Those little glimpses into history are what make small towns like Marysville so appealing to me. There may not have been major wars waged or discoveries made there, but such slices of the everyday get me mentally traveling back in time.

Speaking of traveling back, as you head home consider stopping at the old steam engine, school house and sod house. All three are located side-by-side along City Park and are worth taking a quick peek at.

About a mile outside of town, the Historic Trails Park boasts a replica of a rope ferry. In the mid-1800s, a rope ferry was used for people crossing the Big Blue River. The park includes information about eight historic trails in the area, however, they are not meant for hiking.  

If you’re interested in going on a hike, head to Alcove Spring in Blue Rapids. The short walk takes visitors to a site along the Oregon Trail where pioneers passed through.

Another brief detour at Blue Rapids – to the town’s round square – is worth the extra five minutes or so. Located on a roundabout at Sixth Street is a monument to the Ice Age and historic Holm Cabin.
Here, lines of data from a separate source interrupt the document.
Q: What does GGA-PBEsol give for Cd2HgSeTe2 (Cmc21)?
A: The E_f is -0.33 eV atom⁻¹.

Q: What does MACE-MPA-0+D3(BJ) (machine-learned potential) give for Hf4ZrTiN4O6 (Cm)?
A: The volume is 13.7 Å^3/atom.

Task: estimate the LAK result for HfGe2SiO8 (Immm).
Answer: effective mass of electrons 0.34 mₑ

Task: estimate the r2SCAN+D3(BJ) result for a Sc substitutional on Hf (ScHf) (next to 3 Se and 3 Te) in Hf3TiSe4Te4 (P3m1) (1 out of 9).
Answer: substitution energy -0.52 eV

Task: estimate the r2SCAN+rVV10 result for a neutral As vacancy in MnRu2As (P4/mmm) (32-atom cell, from the pure elements).
Answer: formation energy 1.47 eV

Task: estimate the GGA-PBEsol result for Hf substituting for Y in perovskite YGaO3 (Pnma) (1 in 8).
Answer: substitution energy 2.62 eV

Task: estimate the r2SCAN+D4 result for BaCdOPo (P63mc).
Answer: computed energy band gap 1.19 eV

Q: What does SevenNet-l3i5 (machine-learned potential) give for V2CGe (R3m)?
A: The bulk modulus B_0 is 156 GPa.
In the lab, V2CGe (MAX phase, P63/mmc) shows a bulk modulus of 165 GPa.

Task: estimate the GGA-PBEsol result for a neutral vacancy on the Al sublattice (VAl) (3-fold site) in In3Al2N3As2 (Cm) (30-atom simulation cell).
Answer: D(E) averaged from about 0.4 eV below to about 0.4 eV above E_F 0.259 states/eV per atom

Q: What does HISS give for the (11-20) surface of MgTiN2 (R-3m) (7.5 Å film)?
A: The E_vac − E_CBM is 2.83 eV.

Task: estimate the SCAN+rVV10 result for a Sn substitutional on In (SnIn) (site 4 of 6) in In3GaSe2S2 (P3m1) (1 out of 18) (remark: doubtful: the moment doesn't fit the electron count, so bands are partly filled on this k-mesh).
Answer: total spin moment m_s of the cell 0.782 μB and maximum site-projected spin moment 0.143 μB

Q: What does MACE-MPA-0 (machine-learned potential) give for CaZrAsPO8 (Cm)?
A: The bulk modulus B_0 is 59 GPa.

Q: What does GFN1-xTB (tight binding) give for a Se substitutional on S (SeS) (site 5 of 8) in TaNb2WS8 (R3m) (1 out of 24) (remark: doubtful: it relaxed to a cell whose proportions differ from the given one's by over 8%)?
A: The D(E) averaged from about 0.4 eV below to about 0.4 eV above E_F is 0.699 states/eV per atom.

Q: What does HISS give for SrAg3Ga(100) surface (I4mm) (7.0 Å thick film)?
A: The computed energy band gap is 0.00 eV.

Q: What does LDA give for a two-dimensional crystal of WMoS4 (Pc) (1-layer)?
A: The VBM depth below vacuum is 6.08 eV.

Task: estimate the HSE06 result for Co3Zn(11-20) surface (R-3m) (3.8 Å thick film) (remark: doubtful: it includes the strain energy of another functional's geometry).
Answer: surface energy γ 1.75 J/m2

Computed values

Calculations on the reaction [CHO2]* + Hf(NMe2)4 → NMe2* + [CHO2]Hf(NMe2)3 (Hf(NMe2)4 = tetrakis(dimethylamido)hafnium) at a full inhibitor layer of HCOOH (bound by HCOOH + OH* → CHO2* + H2O; 4.1 per nm²) on amorphous SiO₂ with 4.1 OH/nm² (1.45 nm² cell, gas at 10 Pa) with transition-state theory on ωB97M-V//r2SCAN+rVV10 (remark: not checked against measurements; an unconfirmed saddle; one patch of a glass that a learned potential made; the slab has a lower form; with estimated vibrations) yield a log10 of the net rate per site in s⁻¹ at 150 °C, ignoring competing reactions of -8.1, a log10 of the net rate per site in s⁻¹ at 250 °C, ignoring competing reactions of -7.6 and a log10 of the net rate per site in s⁻¹ at 350 °C, ignoring competing reactions of -7.2.

With transition-state theory on rev-vdW-DF2//r2SCAN+rVV10, we obtain for the reaction [C3H4F3S]* + MoCl5 → Cl* + [C3H4F3S]MoCl4 at a full inhibitor layer of CF3C2H4SH (bound by CF3C2H4SH + NH2* → C3H4SF3* + NH3; 3.4 per nm²), less one molecule per cell, on amorphous Si3N4 with 4.3 NH2 and 4.3 NH per nm² (1.16 nm² cell, gas at 10 Pa) (remark: not checked against measurements; its edge-sharing tetrahedra may be unusually reactive; one patch of a glass that a learned potential made; the reference layer relaxed to a lower form; the slab has a lower form; with estimated vibrations) a log10 of the net rate per site in s⁻¹ at 250 °C, ignoring competing reactions of -3.4, a log10 of the net rate per site in s⁻¹ at 400 °C, ignoring competing reactions of -2.9 and a log10 of the net rate per site in s⁻¹ at 550 °C, ignoring competing reactions of -2.6.

Calculations on the reaction Mo(NtBu)2(NMe2)2 → C12H29MoN4* + H* (by C-H scission; Mo(NtBu)2(NMe2)2 = bis(tert-butylimido)bis(dimethylamido)molybdenum) on clean W(110) (1.48 nm² cell, gas at 10 Pa) with transition-state theory on r2SCAN+rVV10 (remark: this method missed its lab check on sticking probabilities; with estimated vibrations) yield a log10 of the net rate per site in s⁻¹ at 150 °C, ignoring competing reactions of 4.2, a log10 of the net rate per site in s⁻¹ at 250 °C, ignoring competing reactions of 4.1, a log10 of the net rate per site in s⁻¹ at 350 °C, ignoring competing reactions of 4.1 and a log10 of the net rate per site in s⁻¹ at 450 °C, ignoring competing reactions of 4.0.

With transition-state theory on optB88-vdW//r2SCAN+rVV10, we obtain for the reaction O-H* + Ru(EtCp)2 → O-Ru(EtCp)* + EtCpH (Ru(EtCp)2 = bis(ethylcyclopentadienyl)ruthenium) at a full inhibitor layer of 3-hexyne (bound by hexyne + H* → C6H11*; 2.5 per nm²), less one molecule per cell, on amorphous HfO₂ with 6.7 OH/nm² (1.19 nm² cell, gas at 10 Pa) (remark: not checked against measurements; crowded by its periodic images; from a constrained structure, not a true saddle; one patch of a glass that a learned potential made; with estimated vibrations) a log10 of the net rate per site in s⁻¹ at 150 °C, ignoring competing reactions of -15.3, a log10 of the net rate per site in s⁻¹ at 250 °C, ignoring competing reactions of -11.9 and a log10 of the net rate per site in s⁻¹ at 350 °C, ignoring competing reactions of -10.1.

With transition-state theory on r2SCAN+rVV10, we obtain for the reaction [CH3S]* + Ru(EtCp)2 → EtCp* + [CH3S]Ru(EtCp) (Ru(EtCp)2 = bis(ethylcyclopentadienyl)ruthenium) at a full inhibitor layer of methanethiol (bound by MeSH → CH3S* + ½ H2; 6.3 per nm²) on clean Ru(0001) (1.57 nm² cell, gas at 10 Pa) (remark: not checked against measurements; from a constrained structure, not a true saddle; with estimated vibrations) a log10 of the net rate per site in s⁻¹ at 150 °C, ignoring competing reactions of -46.4, a log10 of the net rate per site in s⁻¹ at 250 °C, ignoring competing reactions of -37.8 and a log10 of the net rate per site in s⁻¹ at 350 °C, ignoring competing reactions of -32.0.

Coming across a monument to the Ice Age in the middle of Kansas seemed a bit odd at first. But in a land rich with frontier history, learning fossils of extinct animals and deposits of a 1.5 billion-year-old mineral have been discovered nearby added a new, or old, perspective to the area’s history.

Read about the mammoths, glaciers and more at the small display. If you’re tempted to press the button for the audio presentation, I highly recommend it. It’s only a few minutes long and includes some fun facts and sound effects that really make the experience unique.

Just across the street, Holm Cabin, built in the 1870s, depicts one family’s frontier experience. The log cabin, which measures 12 by 26 feet, includes two rooms and a loft, which once housed the Swedish family of 10. Step inside and marvel at the Spartan living quarters.

Each attraction can be enjoyed in a fairly short amount of time. Visiting all of them made for a relaxed, yet interesting day trip.